Krishna Bahadur KC

Krishna Bahadur KC
Research Departments・Position
Cross-regional Studies
Visiting Research Scholar
Area
Global, South and Southeast Asia
Research Interests / Keywords
land use dynamics, climate change,
food systems and security

Krishna Bahadur KC

Exploring the contemporary resources use change in Cambodia.

My project is about writing a book on the sustainability of Cambodia’s Tonle Sap system. The Tonle Sap system feeds approximately 3 million people directly and provides income for millions more. The productivity of the system is sustained by an annual flood cycle, in which floodwaters of the Mekong fill the lake basin, increasing the size of the lake many times over, then receding. In the course of the annual flood, forests, grasslands, and agricultural fields in the floodplain of the lake are submerged for several months. This means that the hydrologic dynamics of the system interact with land-use dynamics, making for a complicated system that is impacted in many ways by human actions and will be vulnerable in many dimensions to climate change. The fishing people of the Tonle Sap live directly on the lake in floating villages or mobile communities at the shifting lake margin. Lake fisheries management has recently been granted entirely to these communities, with a ministerial decree that abolished a former system of large privately held fishing concessions. The Tonle Sap is, therefore, not only a prime example of a freshwater fishery but also a model of community control and management of a freshwater fishery. These attributes make it a rich source of information about freshwater fisheries management and their responses to climate change.

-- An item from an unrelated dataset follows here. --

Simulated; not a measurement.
{"material": "amorphous Ge₂₉Sb₁₉Si₁₃Se₃₉", "family": "selector and phase-change alloys", "design": {"base": "Se", "second": "Si", "second_percent": 13, "third": "Ge", "third_percent": 29, "fourth": "Sb", "fourth_percent": 19}, "nominal_atomic_percent": {"Ge": 29.0, "Sb": 19.0, "Se": 39.0, "Si": 13.0}, "method": "One cell of this glass, which learned potentials quenched from the melt and DFT then relaxed. One cell's values scatter about the glass's. The melts were cooled under a load, which was chosen to bring six trial glasses near their measured densities. So fast a quench leaves more disorder than a real glass has, and the composition may really crystallise or unmix. VASP then calculated the cells in r²SCAN+rVV10 at one k-point, without spin. A cell counts as relaxed if no force is over 0.15 eV/Å. A learned potential proposes how the ions follow a strain or a field, and directions in which it slides are pinned. That can leave one cell's modulus a fifth too high. The moduli are Voigt's averages, an upper bound. Neighbours are counted within 0.4 Å of the sum of their covalent radii but not across four-membered rings, and their means are over the atoms. The mean bond length averages each kind of bond's median. The formation energy is from the elements' crystals and molecules, whose runs had their own cutoff and k-meshes, with no correction. The electrons' responses are plain r²SCAN's. The spectrum is of independent electrons on a finer mesh, with the empty bands raised by HSE06's shift. Tauc's line is fitted where α is 100,000 to 400,000 per cm. The index is at 1550 nm, from that spectrum alone. The index leaves out the defects' absorption, below the Tauc gap or under 0.25 eV in r²SCAN. A nearly gapless cell's index can be a fifth from the others'.", "check_against_measurements": {"summary": "Against measurements on chalcogenide films and glasses, this method's mean error, and its root-mean-square error in a change, were: density 3% low and 4% (32 cases, and 1 with no value); Young's modulus 14% low and 20% (32 cases); index 7% high and 11% (18 cases); dielectric constant κ 4% high and 24% (8 cases, and 2 with no value); Tauc gap 22% low and 29% (27 cases). Over amorphous materials of all sorts, they were 1% high and 2% for 50 bond lengths, and 1% high and 13% for 53 coordination numbers. Between like materials the Tauc gap did no better than predicting no change. There were too few cases to judge dielectric constant κ. No formation energy or thermal conductivity was compared.", "properties": {"density": {"bar": "met", "least_change_taken_as_resolved": "10%"}, "Young's modulus": {"bar": "missed, with an error in a change of 20%, against a bar of 13% and 44% for predicting no change", "least_change_taken_as_resolved": "22%"}, "refractive index": {"bar": "missed, with an error in a change of 11%, against a bar of 3.5% and 22% for predicting no change", "least_change_taken_as_resolved": "13%"}, "mean bond length": {"bar": "missed, with an error in a change of 2.7% among films, against a bar of 2% and 22% for predicting no change", "least_change_taken_as_resolved": "4%"}, "mean coordination number": {"bar": "missed, with an error in a change of 13% (15% among films), against a bar of 10% and 69% for predicting no change", "least_change_taken_as_resolved": "17%"}}, "failed": {"Tauc gap, between like materials": "an error in a change of 29%, against a bar of 9% and 24% for predicting no change"}}, "atoms_in_the_cell": {"Ge": 28, "Sb": 18, "Se": 38, "Si": 13}, "density_g_per_cm3": 4.405, "youngs_modulus_gpa": 24.138, "mean_coordination": 3.052, "mean_bond_length_angstrom": 2.492, "formation_energy_ev_per_atom": -0.106, "static_dielectric_constant": 12.959, "refractive_index": 3.539, "tauc_gap_ev": 0.956, "bulk_modulus_gpa": 17.637, "shear_modulus_gpa": 9.489, "electronic_dielectric_constant": 10.076, "hse06_gap_between_levels_at_gamma_ev": 0.806, "failures": [], "structure_from_the_learned_potential": {"cubic_cell_side_angstrom": 14.068, "positions_angstrom": {"Ge": [[3.225, 3.261, 1.91], [1.826, 0.662, 13.397], [5.438, 13.971, 3.64], [4.125, 11.185, 11.378], [5.078, 13.482, 5.987], [1.781, 4.945, 8.496], [11.334, 12.113, 7.208], [2.347, 12.437, 12.715], [1.747, 14.019, 4.123], [1.663, 6.835, 6.915], [5.8, 12.63, 12.527], [12.746, 4.655, 6.408], [2.698, 14.022, 6.373], [11.847, 0.809, 4.55], [3.638, 1.129, 0.809], [3.493, 2.295, 5.886], [12.612, 13.513, 12.676], [2.173, 5.798, 10.72], [7.778, 2.436, 5.572], [13.39, 2.488, 5.488], [5.556, 2.284, 4.391], [0.358, 11.993, 9.608], [2.23, 12.035, 7.923], [12.732, 13.61, 8.815], [3.397, 13.432, 2.443], [13.559, 13.14, 4.188], [5.844, 7.452, 11.867], [2.422, 4.824, 0.256]], "Sb": [[14.068, 11.358, 12.153], [13.925, 6.438, 11.811], [3.418, 2.814, 8.477], [1.254, 2.543, 11.623], [3.659, 4.097, 12.082], [7.39, 12.847, 2.27], [11.132, 11.513, 1.582], [14.027, 4.188, 13.656], [1.594, 2.617, 4.054], [13.535, 7.001, 5.417], [13.644, 0.806, 0.698], [0.244, 1.478, 7.796], [13.374, 3.993, 8.934], [2.259, 9.112, 8.309], [5.75, 1.176, 13.266], [3.333, 8.134, 10.875], [1.515, 8.55, 13.036], [3.123, 11.244, 0.981]], "Se": [[8.739, 4.191, 2.679], [12.191, 9.343, 0.614], [10.265, 13.999, 6.025], [10.42, 9.372, 11.294], [6.626, 0.862, 7.3], [7.668, 11.339, 7.749], [9.771, 5.071, 10.685], [10.554, 2.871, 13.609], [3.172, 6.125, 5.163], [2.762, 9.843, 4.87], [11.859, 7.946, 7.142], [13.366, 11.492, 5.841], [6.936, 4.458, 6.814], [11.907, 0.71, 10.782], [8.019, 12.416, 11.636], [8.37, 9.382, 0.046], [0.982, 7.665, 2.463], [6.305, 9.889, 4.468], [7.371, 4.739, 13.226], [4.354, 12.498, 9.206], [4.454, 7.714, 2.029], [6.107, 5.92, 9.911], [5.804, 11.378, 0.607], [13.66, 12.352, 1.836], [12.248, 4.244, 2.722], [13.828, 9.736, 9.011], [5.208, 4.073, 2.835], [7.676, 0.914, 0.856], [8.312, 7.743, 6.802], [10.444, 7.363, 3.53], [4.977, 8.057, 7.581], [9.887, 10.369, 4.993], [10.365, 4.553, 6.066], [7.204, 2.449, 10.129], [10.54, 0.878, 2.538], [10.511, 12.779, 13.557], [10.811, 6.446, 0.009], [6.761, 9.319, 10.568]], "Si": [[9.634, 4.879, 12.932], [8.33, 10.155, 11.917], [5.438, 11.594, 7.321], [4.719, 9.699, 6.145], [10.421, 8.628, 13.444], [10.52, 3.041, 1.82], [7.942, 9.851, 6.044], [6.018, 2.992, 8.22], [10.452, 5.119, 3.886], [10.207, 8.179, 5.642], [2.895, 7.844, 3.715], [2.556, 7.121, 0.852], [7.534, 4.551, 10.928]]}}, "structure_relaxed_by_dft": {"cubic_cell_side_angstrom": 14.197, "positions_angstrom": {"Ge": [[3.22, 3.328, 1.927], [1.813, 0.649, 13.571], [5.476, 14.093, 3.715], [4.145, 11.277, 11.399], [5.103, 13.533, 6.057], [1.832, 4.986, 8.58], [11.505, 12.226, 7.294], [2.399, 12.567, 12.845], [1.782, 14.182, 4.199], [1.69, 6.93, 7.058], [5.806, 12.71, 12.655], [12.873, 4.716, 6.418], [2.763, 0.038, 6.435], [11.95, 0.758, 4.569], [3.629, 1.153, 0.866], [3.543, 2.326, 5.908], [12.756, 13.676, 12.713], [2.195, 5.824, 10.831], [7.856, 2.39, 5.623], [13.451, 2.522, 5.504], [5.614, 2.317, 4.442], [0.451, 12.193, 9.6], [2.292, 12.167, 7.877], [12.868, 13.799, 8.838], [3.418, 13.571, 2.498], [13.719, 13.274, 4.203], [5.837, 7.49, 12.025], [2.459, 4.885, 0.218]], "Sb": [[0.047, 11.546, 12.141], [14.068, 6.462, 11.925], [3.47, 2.859, 8.515], [1.198, 2.515, 11.768], [3.639, 4.03, 12.151], [7.394, 12.98, 2.253], [11.243, 11.639, 1.52], [14.161, 4.246, 13.797], [1.611, 2.665, 4.106], [13.722, 7.111, 5.526], [13.744, 0.777, 0.702], [0.296, 1.528, 7.824], [13.531, 4.044, 8.936], [2.312, 9.236, 8.436], [5.721, 1.143, 13.392], [3.342, 8.175, 10.992], [1.482, 8.619, 13.14], [3.125, 11.375, 1.009]], "Se": [[8.844, 4.276, 2.7], [12.301, 9.459, 0.556], [10.35, 14.021, 6.003], [10.396, 9.436, 11.412], [6.638, 0.861, 7.385], [7.732, 11.394, 7.831], [9.843, 5.09, 10.811], [10.682, 2.94, 13.766], [3.167, 6.196, 5.256], [2.83, 9.922, 4.906], [11.985, 7.984, 7.239], [13.542, 11.647, 5.891], [7.07, 4.443, 6.882], [11.977, 0.718, 10.815], [8.076, 12.534, 11.819], [8.464, 9.506, 0.109], [1.018, 7.693, 2.494], [6.362, 9.964, 4.561], [7.459, 4.738, 13.364], [4.427, 12.668, 9.27], [4.481, 7.734, 2.079], [6.173, 5.997, 10.033], [5.845, 11.474, 0.631], [13.799, 12.478, 1.817], [12.359, 4.255, 2.775], [14.003, 9.884, 9.008], [5.25, 4.076, 2.859], [7.68, 0.916, 0.8], [8.412, 7.788, 6.819], [10.65, 7.414, 3.603], [5.062, 8.081, 7.65], [10.002, 10.444, 5.078], [10.473, 4.59, 6.12], [7.246, 2.484, 10.227], [10.58, 0.919, 2.589], [10.659, 12.933, 13.63], [10.9, 6.531, 14.192], [6.687, 9.475, 10.821]], "Si": [[9.717, 4.937, 13.061], [8.347, 10.272, 12.103], [5.487, 11.656, 7.425], [4.775, 9.74, 6.248], [10.482, 8.718, 13.575], [10.614, 3.086, 1.855], [8.034, 9.924, 6.107], [6.073, 3.017, 8.294], [10.577, 5.167, 3.929], [10.336, 8.241, 5.716], [2.923, 7.904, 3.775], [2.587, 7.197, 0.85], [7.585, 4.59, 11.049]]}}, "run_times": ["melt and quench on a learned NEP in LAMMPS, and an anneal on PET-MAD-S 1.6, 6 runs (97 to 103 atoms): 2,066 to 2,221 s each on 4 vCPUs (AMD EPYC).", "r²SCAN+rVV10 relaxation in VASP, 6 runs (97 to 103 atoms): 276 to 617 s each on 16 vCPUs (AMD EPYC, Intel Xeon).", "r²SCAN response to a field in VASP, 3 runs (97 to 103 atoms): 1,224 to 2,719 s each on 16 vCPUs (AMD EPYC, Intel Xeon).", "r²SCAN+rVV10 force constants in VASP, 3 runs (97 to 103 atoms): 517 to 951 s each on 16 vCPUs (AMD EPYC).", "r²SCAN+rVV10 elastic constants in VASP, 6 runs (97 to 103 atoms): 621 to 964 s each on 16 vCPUs (AMD EPYC, Intel Xeon).", "HSE06 levels in VASP, 4 runs (97 to 103 atoms): 134 to 222 s each on 16 vCPUs (AMD EPYC, Intel Xeon).", "r²SCAN optical spectrum in VASP, 4 runs (97 to 103 atoms): 365 to 578 s each on 16 vCPUs (AMD EPYC, Intel Xeon).", "r²SCAN response to a field in VASP, with no result: 87 s on 16 vCPUs (Intel Xeon)."]}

I have been interested in the Tonle Sap system since I first got the opportunity to visit there as a JSPS visiting fellow in 2010 from CSEAS. That time I learned a little bit about its ecology and the livelihood of the people on the lake. After returning from CSEAS and joining the University of Guelph, I kept trying to work on understanding the social and ecological implications of the Tonle Sap fishery under climate change. I got another opportunity to work with a group of people from Canada, US, and France on mainlining the productivity and income of the Tonle Sap system in the face of climate change. We researched a couple of issues, such as 1. We explored fisheries in the lake through fishers’ perceptions: (KC et al., 2017). 2. We compared the economic impact of global change on fishing and non-fishing households (Teh et al., 2019). 3. We assessed the Fishers’ ability and willingness to adapt to environmental change (KC et al., 2019). 4. We evaluated Community Fishery Management using fishers’ perceptions (KC et al., 2020). During my stay at CSEAS this time, I plan to summarize the findings from these publications, including the work carried out by various scholars from Kyoto University, and prepare a synthesized book on the sustainability of Tonle Sap.